• [Passage for review]:

---

TENSORRTAPI nvinfer1::IPluginV2* createReorgPlugin(int stride);

//!
//! \brief The Region plugin layer performs region proposal calculation: generate 5 bounding boxes per cell (for yolo9000, generate 3 bounding boxes per cell).
//! For each box, calculating its probablities of objects detections from 80 pre-defined classifications (yolo9000 has 9416 pre-defined classifications,
//! and these 9416 items are organized as work-tree structure).
//! RegionParameters defines a set of parameters for creating the Region plugin layer.
//! Registered plugin type "Region_TRT". Registered plugin version "1".
//!
TENSORRTAPI nvinfer1::IPluginV2* createRegionPlugin(nvinfer1::plugin::RegionParameters params);

//!
//! \brief The Clip Plugin performs a clip operation on the input tensor. It
//! clips the tensor values to a specified min and max. Any value less than clipMin are set to clipMin.
//! Any values greater than clipMax are set to clipMax. For example, this plugin can be used
//! to perform a Relu6 operation by specifying clipMin=0.0 and clipMax=6.0
//! Registered plugin type "Clip_TRT". Registered plugin version "1".
//! \param layerName The name of the TensorRT layer.
//! \param clipMin The minimum value to clip to.
//! \param clipMax The maximum value to clip to.
//!
TENSORRTAPI nvinfer1::IPluginV2* createClipPlugin(const char* layerName, float clipMin, float clipMax);

//!
//! \brief The BatchedNMS Plugin performs non_max_suppression on the input boxes, per batch, across all classes.
//! It greedily selects a subset of bounding boxes in descending order of
//! score. Prunes away boxes that have a high intersection-over-union (IOU)
//! overlap with previously selected boxes. Bounding boxes are supplied as [y1, x1, y2, x2],
//! where (y1, x1) and (y2, x2) are the coordinates of any
//! diagonal pair of box corners and the coordinates can be provided as normalized
//! (i.e., lying in the interval [0, 1]) or absolute.
//! The plugin expects two inputs.
//! Input0 is expected to be 4-D float boxes tensor of shape [batch_size, num_boxes,
//! q, 4], where q can be either 1 (if shareLocation is true) or num_classes.

---

List the names of all the functions declared in the TensorRT plugin header above, in the order in which they appear.

• [Dataset section]:
---

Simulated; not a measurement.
{"material": "amorphous InLaO₃ on 4H-SiC", "family": "amorphous insulators on GaN and silicon carbide", "design": {"channel": "4H-SiC", "host": "La", "guest": "In", "share": 0.5, "nitrogen": 0}, "what": "one cell of amorphous InLaO₃", "formula": "In20La20O60", "method": "Quenched from the melt with the learned potential PET-MAD, which also gave the vibrations, and relaxed with its cell in r²SCAN (our DFT code). The gap with vibrations is from one snapshot, so its difference from the gap at rest is noisy. A gap is at Γ. It passes over one filled level for every 20 anions, and up to as many empty ones that are spread over fewer than ten atoms. The optical permittivity is from r²SCAN in VASP.", "check_against_measurements": {"summary": "Barriers for holes were compared with 18 photoemission values from three groups, mostly of simple oxides on GaN. A change of insulator within one group's values was 0.63 eV off, against 1.03 eV for predicting no change, but among the metal oxides alone it was hardly better than predicting no change. Barriers for electrons failed the same check (1.6 eV off, no better than no change), and oxynitrides, the interface's own dipole and the other properties are unchecked.", "properties": {"barrier for holes": {"bar": "missed, with an error in a change of 0.63 eV, where 0.5 was allowed and predicting no change gives 1.03", "least_change_taken_as_resolved": "0.65 eV"}}, "failed": {"barrier for electrons": "an error in a change of 1.63 eV, against a bar of 0.50 and 1.60 for predicting no change"}}, "known_limit": "Against 12 measured cases on GaN and SiC, ten of this method's conduction edges were within about 0.8 eV, as often high as low. MgO's was about 3 eV too low, and that of an oxide of Al and Ti 1.5 eV too high. So a change in the barrier for electrons between insulators was no better than predicting none.", "caveats": ["By our own rule, a cell is partly crystallised if its cations' strongest Bragg peak is over half a perfect crystal's. Glassy ones have 0.15 to 0.4 of it, and some lie between.", "The hybrid's gaps of these glasses can miss those of real films by about 2 eV either way. Silica's is 9.9 eV against a measured 8.9 (Afanas'ev and Stesmans, 2000), and MgO's barriers on GaN are 2.3 eV for holes and 0.1 for electrons, against a measured 1.2 and 2.8 (Supardan and colleagues, 2019)."], "quench_ps": 14.1, "partly_crystallised": false, "density_g_cm3": 6.395, "optical_permittivity_zz": 4.23, "gap_ev": {"r2scan": 2.574, "hse06": 3.52, "dielectric_dependent_pbe0": 4.131, "dielectric_dependent_pbe0_with_vibrations": 3.814}, "cations": {"In": {"anions_around": 5.1, "median_bond_angstrom": 2.142}, "La": {"anions_around": 6.9, "median_bond_angstrom": 2.5}}, "largest_force_left_ev_angstrom": 0.028, "structure_from_learned_potential": {"lattice_angstrom": [[11.645, 0.0, 0.0], [0.0, 11.645, 0.0], [0.0, 0.0, 11.645]], "sites_fractional": [["In", 0.7012, 0.3055, 0.4744], ["O", 0.6507, 0.5982, 0.9371], ["O", 0.69, 0.6305, 0.6002], ["La", 0.1431, 0.6746, 0.4732], ["In", 0.9784, 0.955, 0.5213], ["La", 0.5525, 0.476, 0.2578], ["La", 0.4964, 0.638, 0.514], ["In", 0.0006, 0.6489, 0.7453], ["O", 0.9728, 0.5918, 0.5764], ["O", 0.2721, 0.7184, 0.0363], ["O", 0.9823, 0.4542, 0.0207], ["In", 0.4307, 0.4353, 0.9941], ["O", 0.4401, 0.1307, 0.8388], ["La", 0.1652, 0.5706, 0.9666], ["O", 0.5371, 0.3127, 0.0924], ["La", 0.9693, 0.8162, 0.1999], ["In", 0.184, 0.9587, 0.3377], ["O", 0.3551, 0.5535, 0.8721], ["In", 0.2996, 0.536, 0.6979], ["La", 0.0483, 0.3925, 0.6101], ["O", 0.3893, 0.8654, 0.8429], ["O", 0.7788, 0.3611, 0.8902], ["La", 0.2468, 0.4138, 0.3538], ["O", 0.6116, 0.1889, 0.5847], ["La", 0.9573, 0.493, 0.2289], ["In", 0.9959, 0.9007, 0.8472], ["O", 0.4304, 0.8613, 0.1216], ["O", 0.3701, 0.0167, 0.6222], ["La", 0.2621, 0.936, 0.0237], ["In", 0.4347, 0.9395, 0.4677], ["In", 0.2332, 0.1346, 0.5456], ["O", 0.2407, 0.2415, 0.693], ["La", 0.5311, 0.9776, 0.7625], ["O", 0.9411, 0.4081, 0.4111], ["In", 0.8193, 0.534, 0.4935], ["In", 0.9433, 0.2935, 0.9419], ["O", 0.0987, 0.7458, 0.8599], ["In", 0.8027, 0.5047, 0.0016], ["O", 0.8123, 0.8585, 0.447], ["O", 0.9576, 0.8992, 0.0292], ["In", 0.5913, 0.92, 0.1556], ["O", 0.2911, 0.1146, 0.1277], ["O", 0.5421, 0.9863, 0.3284], ["O", 0.1408, 0.2682, 0.4702], ["O", 0.1379, 0.5981, 0.2849], ["La", 0.2383, 0.8693, 0.7082], ["La", 0.7125, 0.0352, 0.4348], ["O", 0.8121, 0.8653, 0.8308], ["O", 0.8609, 0.6347, 0.3424], ["O", 0.6152, 0.0961, 0.0952], ["O", 0.761, 0.8908, 0.211], ["O", 0.6795, 0.1072, 0.8441], ["La", 0.8111, 0.1807, 0.7051], ["O", 0.2114, 0.4895, 0.5387], ["O", 0.3099, 0.6989, 0.6209], ["La", 0.4419, 0.2689, 0.6889], ["In", 0.1881, 0.2552, 0.1011], ["O", 0.109, 0.0348, 0.6233], ["O", 0.791, 0.3889, 0.6186], ["O", 0.3081, 0.8272, 0.4073], ["O", 0.312, 0.0738, 0.3946], ["O", 0.9847, 0.2787, 0.7578], ["O", 0.0603, 0.8391, 0.4072], ["O", 0.5694, 0.6942, 0.3254], ["O", 0.8251, 0.0062, 0.6095], ["O", 0.3843, 0.5653, 0.3653], ["La", 0.7995, 0.0207, 0.9907], ["O", 0.6523, 0.2216, 0.3168], ["In", 0.7311, 0.7526, 0.328], ["In", 0.5637, 0.2023, 0.9459], ["O", 0.2705, 0.4104, 0.0724], ["In", 0.7731, 0.7407, 0.9512], ["O", 0.417, 0.3304, 0.3207], ["In", 0.1097, 0.1466, 0.7904], ["O", 0.8435, 0.6152, 0.8218], ["O", 0.7557, 0.4353, 0.1656], ["O", 0.5789, 0.8841, 0.5715], ["La", 0.7794, 0.8048, 0.6404], ["O", 0.1629, 0.9847, 0.8542], ["O", 0.1671, 0.8706, 0.1876], ["La", 0.4518, 0.1592, 0.2446], ["O", 0.6361, 0.8563, 0.9866], ["O", 0.4606, 0.5747, 0.1094], ["O", 0.0283, 0.0548, 0.3656], ["O", 0.9347, 0.0751, 0.8406], ["La", 0.4684, 0.7147, 0.9597], ["O", 0.1056, 0.2221, 0.954], ["O", 0.5222, 0.3571, 0.8549], ["In", 0.7161, 0.2597, 0.1558], ["O", 0.129, 0.5174, 0.7675], ["O", 0.0012, 0.8238, 0.6637], ["In", 0.9937, 0.2304, 0.3711], ["O", 0.8584, 0.1975, 0.0753], ["O", 0.8662, 0.6633, 0.086], ["O", 0.8446, 0.1901, 0.4669], ["La", 0.6743, 0.4882, 0.7572], ["O", 0.0837, 0.3149, 0.2342], ["O", 0.4643, 0.474, 0.6445], ["La", 0.333, 0.7096, 0.2288], ["O", 0.6572, 0.4709, 0.4276]]}, "structure_after_r2scan": {"lattice_angstrom": [[11.118, 0.048, 0.164], [0.048, 12.053, 0.357], [0.164, 0.357, 11.706]], "sites_fractional": [["In", 0.6939, 0.308, 0.4742], ["O", 0.6202, 0.5605, 0.9368], ["O", 0.69, 0.6179, 0.6014], ["La", 0.146, 0.6632, 0.4581], ["In", 0.9651, 0.9219, 0.5293], ["La", 0.5563, 0.493, 0.2541], ["La", 0.4881, 0.6355, 0.5134], ["In", 0.9967, 0.6426, 0.7423], ["O", 0.981, 0.5872, 0.5787], ["O", 0.2692, 0.7475, 0.0303], ["O", 0.9947, 0.4561, 0.0222], ["In", 0.4572, 0.4589, 0.9864], ["O", 0.4195, 0.1165, 0.8538], ["La", 0.1758, 0.5897, 0.9738], ["O", 0.5434, 0.3194, 0.0972], ["La", 0.9927, 0.7974, 0.1862], ["In", 0.1688, 0.9587, 0.3407], ["O", 0.3643, 0.5826, 0.8655], ["In", 0.2924, 0.5349, 0.7081], ["La", 0.0467, 0.3833, 0.617], ["O", 0.4104, 0.8791, 0.8465], ["O", 0.7872, 0.3792, 0.8989], ["La", 0.2493, 0.4106, 0.3643], ["O", 0.6015, 0.2149, 0.6068], ["La", 0.96, 0.4979, 0.2229], ["In", 0.0101, 0.8905, 0.8261], ["O", 0.4332, 0.8841, 0.1232], ["O", 0.3878, 0.0234, 0.6093], ["La", 0.2899, 0.9705, 0.0091], ["In", 0.4346, 0.9308, 0.4615], ["In", 0.2319, 0.1129, 0.5482], ["O", 0.2244, 0.2166, 0.691], ["La", 0.5462, 0.9994, 0.756], ["O", 0.9731, 0.4182, 0.4121], ["In", 0.8241, 0.5331, 0.4944], ["In", 0.9554, 0.3115, 0.944], ["O", 0.1174, 0.7413, 0.8259], ["In", 0.8041, 0.5202, 0.9939], ["O", 0.7938, 0.8494, 0.4626], ["O", 0.9278, 0.8742, 0.9905], ["In", 0.6013, 0.9203, 0.1726], ["O", 0.3477, 0.1523, 0.0958], ["O", 0.5634, 0.9886, 0.3399], ["O", 0.1488, 0.2549, 0.4776], ["O", 0.1226, 0.6335, 0.2455], ["La", 0.2754, 0.851, 0.7058], ["La", 0.7663, 0.043, 0.391], ["O", 0.6816, 0.857, 0.8386], ["O", 0.8654, 0.6356, 0.3405], ["O", 0.6177, 0.0908, 0.1027], ["O", 0.7887, 0.9053, 0.2248], ["O", 0.6768, 0.1241, 0.857], ["La", 0.8082, 0.1732, 0.693], ["O", 0.22, 0.4707, 0.5508], ["O", 0.2876, 0.6856, 0.6093], ["La", 0.4248, 0.2733, 0.6989], ["In", 0.2085, 0.2698, 0.0898], ["O", 0.1301, 0.9717, 0.5921], ["O", 0.8, 0.3876, 0.6178], ["O", 0.3027, 0.8298, 0.3976], ["O", 0.3059, 0.0685, 0.3837], ["O", 0.9799, 0.2663, 0.7718], ["O", 0.0474, 0.8272, 0.3978], ["O", 0.5673, 0.699, 0.3267], ["O", 0.7994, 0.0077, 0.5968], ["O", 0.3577, 0.5769, 0.3672], ["La", 0.8071, 0.0432, 0.9911], ["O", 0.671, 0.223, 0.3142], ["In", 0.7369, 0.7581, 0.3317], ["In", 0.5234, 0.193, 0.9698], ["O", 0.2788, 0.4209, 0.043], ["In", 0.7894, 0.7612, 0.9606], ["O", 0.4286, 0.3382, 0.3304], ["In", 0.108, 0.1377, 0.8107], ["O", 0.8332, 0.6376, 0.8362], ["O", 0.7575, 0.446, 0.1643], ["O", 0.522, 0.8249, 0.5868], ["La", 0.731, 0.7951, 0.6524], ["O", 0.1721, 0.9758, 0.8416], ["O", 0.1588, 0.9142, 0.173], ["La", 0.4638, 0.1667, 0.2605], ["O", 0.6499, 0.7855, 0.0745], ["O", 0.4444, 0.5848, 0.1155], ["O", 0.0025, 0.0543, 0.374], ["O", 0.9334, 0.052, 0.819], ["La", 0.4876, 0.7292, 0.9602], ["O", 0.1052, 0.2005, 0.9722], ["O", 0.5046, 0.3431, 0.8608], ["In", 0.7201, 0.2788, 0.144], ["O", 0.118, 0.506, 0.7813], ["O", 0.9452, 0.8137, 0.6805], ["In", 0.0055, 0.2336, 0.3726], ["O", 0.8651, 0.2027, 0.0739], ["O", 0.8898, 0.6545, 0.0809], ["O", 0.8505, 0.2072, 0.476], ["La", 0.6641, 0.4717, 0.7576], ["O", 0.1042, 0.3137, 0.2329], ["O", 0.4627, 0.4711, 0.6544], ["La", 0.3346, 0.7268, 0.2198], ["O", 0.6606, 0.4708, 0.4245]]}, "run_times": ["r²SCAN and HSE06 on the channel's crystal in our DFT code (8 atoms): 8 s on 16 vCPUs (Intel Xeon).", "melt, quench and vibrations of the glass with PET-MAD, 6 runs (100 atoms): 862 to 1,964 s each on 4 vCPUs (AMD EPYC, Intel Xeon).", "r²SCAN relaxation of the glass in our DFT code, 6 runs (100 atoms): 172 to 938 s each on 16 vCPUs (AMD EPYC, Intel Xeon).", "levels of the glass in our DFT code, once with HSE06 and twice with dielectric-dependent PBE0, 6 runs (100 atoms): 306 to 519 s each on 16 vCPUs (AMD EPYC, Intel Xeon).", "melt and quench of the insulator on the channel with PET-MAD, 10 runs (275 atoms): 646 to 1,618 s each on 16 vCPUs (AMD EPYC, Intel Xeon).", "r²SCAN relaxation of the stack in our DFT code, 10 runs (371 atoms): 220 to 592 s each on 16 vCPUs (AMD EPYC, Intel Xeon)."]}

---

• [Problem solution]: The declared functions are createReorgPlugin, createRegionPlugin and createClipPlugin.